Presumably, that is what the electorate were told in 1931, the establishment pushing through spending cuts, and tax rises as the world teterred on the brink of the Great Depression. Needless to say, the deflationary fiscal policy combined with tariff rises and lack of money supply growth pushed the global economy into the worst recession on record. And we didn't even learn from our mistakes, in 1936-37, deficit hawks pushed the economy back into a double dip recession as fears of growing deficits led to tax rises and spending cuts pushing an economy back into recession.

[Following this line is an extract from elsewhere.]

5.3], "O101": [10.68, 4.04, 7.36], "O102": [12.17, 9.58, 1.84], "O103": [10.66, 6.55, 4.4], "O104": [3.71, 0.71, 5.13], "Al105": [11.98, 10.23, 0.24]}}, {"charge": "−1", "unpaired_electrons": 1, "carriers": "some trapped elsewhere in the film", "lowest_of_the_charges_tried_at_fermi_levels": "above 3.97 eV", "formation_energy_in_r2scan_ev": 3.84, "correction_included_in_hse06_ev": 0.23, "bonds_of_the_added_Al": "O at 1.74, O at 1.80, O at 1.80, O at 1.80 Å", "atoms_with_most_spin": [{"atom": "La5", "spin": 0.24, "from_the_added_atom_angstrom": 6.6, "bonds": "O at 2.31, O at 2.32, O at 2.37, O at 2.41, O at 2.71, O at 2.72 Å"}, {"atom": "La26", "spin": 0.19, "from_the_added_atom_angstrom": 6.6, "bonds": "O at 2.29, O at 2.31, O at 2.40, O at 2.48, O at 2.51 Å"}, {"atom": "La27", "spin": 0.12, "from_the_added_atom_angstrom": 7.5, "bonds": "O at 2.37, O at 2.38, O at 2.43, O at 2.49, O at 2.50, O at 2.52 Å"}], "other_minima": [{"uncorrected_energy_over_this_in_hse06_ev": 0.55, "unpaired_electrons": 1, "carriers": "on or beside the defect"}, {"uncorrected_energy_over_this_in_hse06_ev": 1.05, "unpaired_electrons": 1, "carriers": "on or beside the defect"}], "unpaired_electrons_tried_in_either_method": [1], "starts": {"HSE06": 3, "r²SCAN": 19}, "largest_force_ev_per_angstrom": 0.045, "relaxed_positions_of_atoms_that_moved_over_0.15_angstrom": {"La1": [11.54, 5.29, 2.77], "La2": [-0.61, 11.54, 7.14], "La3": [0.81, 1.87, 1.24], "La4": [11.95, 8.4, 9.96], "La6": [9.28, 4.99, 5.79], "La7": [5.07, 7.63, 4.17], "La9": [1.7, 8.26, 2.39], "La11": [8.64, 6.87, 9.01], "La12": [2.46, 8.15, 6.6], "La14": [11.58, 0.92, 11.62], "La16": [5.93, 4.14, 5.21], "La18": [10.89, 10.63, 3.46], "La19": [6.81, 5.07, 1.92], "La20": [8.51, 7.85, 4.08], "La21": [11.76, 2.35, 5.64], "La23": [9.23, 2.39, 2.4], "La24": [8.81, 10.38, 10.64], "La26": [5.94, 1.01, 9.19], "La27": [5.06, 10.9, 5.76], "La28": [4.19, 5.04, 8.06], "La30": [7.42, 11.11, 2.13], "La33": [5.28, 8.35, 9.16], "La34": [8.48, 7.96, 0.62], "La35": [2.52, 10.81, 9.22], "La37": [2.77, 2.41, 10.22], "La38": [10.61, 4.63, 11.84], "La39": [9.47, 2.62, 8.83], "La40": [11.53, 7.99, 6.14], "La41": [2.41, 4.91, 4.56], "O42": [13.49, 0.74, 9.74], "O43": [11.45, 10.32, 11.64], "O44": [9.13, 0.4, 3.63], "O45": [5.61, 0.51, 1.42], "O46": [3.96, 3.54, 6.21], "O47": [10.14, 1.07, 6.87], "O48": [4.03, 12.33, 10.32], "O49": [4.08, 9.74, 7.73], "O50": [10.46, 9.57, 8.23], "O51": [6.65, 7.67, 2.4], "O53": [9.4, 5.98, 1.65], "O54": [1.04, 9.8, 7.65], "O56": [6.86, -0.18, 10.92], "O57": [13.4, 3.6, 6.79], "O58": [7.0, 11.82, 7.05], "O60": [9.1, 4.85, 10.01], "O61": [4.26, 9.49, 13.98], "O65": [13.84, 9.07, 11.48], "O66": [9.15, 7.16, 6.78], "O67": [0.82, 0.63, 5.75], "O68": [2.73, 3.24, 12.25], "O70": [3.73, 6.87, 2.31], "O73": [9.05, 9.41, 2.4], "O74": [2.2, 3.93, 8.57], "O75": [9.76, 8.01, 10.72], "O76": [10.1, 0.41, 9.89], "O77": [0.35, 12.03, -0.74], "O79": [6.3, 6.17, 8.94], "O80": [8.58, 0.67, 0.69], "O83": [7.16, 5.87, 4.47], "O84": [11.06, 2.91, 1.03], "O85": [7.49, 2.49, 10.07], "O88": [6.9, 9.67, 0.21], "O89": [1.01, 6.49, 0.92], "O90": [3.53, 9.36, 4.79], "O91": [10.31, 3.61, 4.17], "O92": [3.82, 9.33, -1.25], "O93": [6.28, 0.12, 4.26], "O94": [11.34, 3.06, 10.28], "O95": [3.19, 7.05, 8.75], "O96": [12.46, 6.13, 11.03], "O97": [12.7, -2.25, 4.98], "O98": [9.83, 9.5, 5.21], "O100": [6.73, 9.06, 5.32], "O101": [10.67, 4.05, 7.34], "O102": [12.24, 9.69, 1.82], "O103": [10.65, 6.58, 4.44], "Al105": [12.08, 10.34, 0.22]}}]}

Deflationary fiscal policy involves higher taxes and lower spending. This will reduce the growth of aggregate demand and could lead to lower growth or even negative economic growth. The impact of deflationary fiscal policy on growth depends on:
- The resilience of consumer spending in face of tax rises and wage freezes
- Whether exports can take the slack of slowing domestic demand
- Whether monetary policy can absorb some of the deflationary pressure on the economy.
- falls in exchange rate and growth in exports to other countries
- a significant loosening of monetary policy which enables demand to remain strong.
Also, with interest rates at close to zero there is little prospect of interest rate cuts. We could pursue further quantitative easing, but, with inflation already above target, this would be complicated.
If UK domestic demand suffers, I can't see exports to Europe compensating. The ECB seem firmly entrenched in fiscal and monetary austerity - whatever the costs to growth or unemployment.